Exercise description: According to the text on tender requirements and options, what is the consequence when an allowed option does not comply with minimum requirements?

Excerpt:
Why does this matter?
This ruling is a three-in-one user manual for bid managers and contracting authorities. First lesson: a minimum requirement exists only when it is qualified as such, or when tender provisions are expressly designated as 'substantial' within Article 74 § 1 of the decree. If a tender 'wishes' something or describes how a bidder should approach a topic, the bidder is free to fill that in — and it will be assessed via award criteria, not via regularity. A competitor who thinks a rival has limited itself too much must challenge it in the assessment of added value, not as a ground for exclusion. Second lesson: 'X must be filed no later than 40 days before Y' is a minimum deadline for X, not a minimum duration between X and Y, and certainly not a ban on overlap within Y. Read tender clauses literally and in conjunction with other clauses — other provisions can show that later updating remains possible. Third lesson, and probably the most important: the distinction between 'required options' and 'allowed options' is no formality. Article 56 § 2 (classic sectors: identical Article 48 § 2 of the 18/04/2017 decree) provides that non-compliance with minimum requirements of a required option taints the entire base bid, while for an allowed option it only renders that option irregular. A general tender clause stating that 'non-compliance with minimum requirements leads to substantial irregularity' is read by the Council consistently with this decree provision: limited to required options. For a bid manager: if your rival fills in an 'allowed option' incorrectly, you do not buy any exclusion — you only affect its score on that option. For an authority: if you really want a functionality to be mandatory, classify it as a 'required' option or integrate it into the base description of the contract. 'Allowed' is for the bidder a safe playing field.
The lesson
When you receive or draft a tender, run three checks for each technical element: (1) Is it designated as 'minimum requirement' or as 'substantial' within Article 74 § 1? Otherwise, the bidder decides its own approach and it is weighed through award criteria. (2) For an option: is it classified as 'required' or 'allowed'? For an allowed option, non-compliance with minimum requirements only costs that one option, not the base bid. (3) For timing clauses: 'at the latest 40 days before the start of X' is a minimum deadline for submission — not a prohibition on overlap or further adjustments during X, unless other tender clauses expressly prohibit it.
Ask yourself
For every bid you analyse (your own or a competitor's): can you classify each critical aspect — required minimum requirement, non-required description (award criterion), required option, allowed option? And for each timing clause: can you tell whether it is a minimum, maximum or strict deadline? If you cannot recite this classification cold, you are almost certainly mis-estimating the regularity risk of your bid (or your chances of overturning a rival's).

Dataset records:

Computed values

hexagonal Bi₂Si₃O₉ (space group P6₃/m), bismuth-site niobium (NbBi), 1-in-4 replacement; vdW-DF; calculated largest spacing between adjacent energy levels near the Fermi level 2.565 eV; calculated gap between the highest occupied and lowest unoccupied levels 0.000 eV
wurtzite-stannite Cu₂HgGeS₄ (space group Pmn2₁), mercury-site indium (InHg), 1-in-4 replacement; hybrid DFT (HSE06); calculated largest spacing between adjacent energy levels near the Fermi level 0.990 eV; calculated gap between the highest occupied and lowest unoccupied levels 0.000 eV [observed: undoped Cu2HgGeS4 (high-temperature orthorhombic, Pmn21): band gap 1.6 eV]
GeSb₂Te₄, neutral vacant germanium site (VGe) in a sheet, simulation box of 28 atoms; hybrid DFT (HSE06); calculated largest spacing between adjacent energy levels near the Fermi level 0.254 eV; calculated gap between the highest occupied and lowest unoccupied levels 0.000 eV
rhombohedral Ba₂LaRuO₆ (space group R-3); hybrid DFT (HSE06) (remark: not the ground state); calculated largest spacing between adjacent energy levels near the Fermi level 2.253 eV; calculated gap between the highest occupied and lowest unoccupied levels 2.253 eV; largest single-site spin moment (m_max) 2.200 μB [observed: Ba2LaRuO6 (P-1): ordered moment 1.96 μB (powder, for Ru, neutron diffraction)]
tetragonal B₃As₂Sb (space group I-4m2), arsenic-site selenium (SeAs), 1-in-10 replacement; DFT-PBEsol; calculated largest spacing between adjacent energy levels near the Fermi level 0.643 eV; calculated gap between the highest occupied and lowest unoccupied levels 0.000 eV
trigonal Ba₃OS₂ (space group P-3m1), neutral native oxygen interstitial (Oᵢ), simulation box of 24 atoms; DFT (r2SCAN); calculated largest spacing between adjacent energy levels near the Fermi level 2.322 eV; calculated gap between the highest occupied and lowest unoccupied levels 2.322 eV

Solution: Only that option is rendered irregular, not the base bid.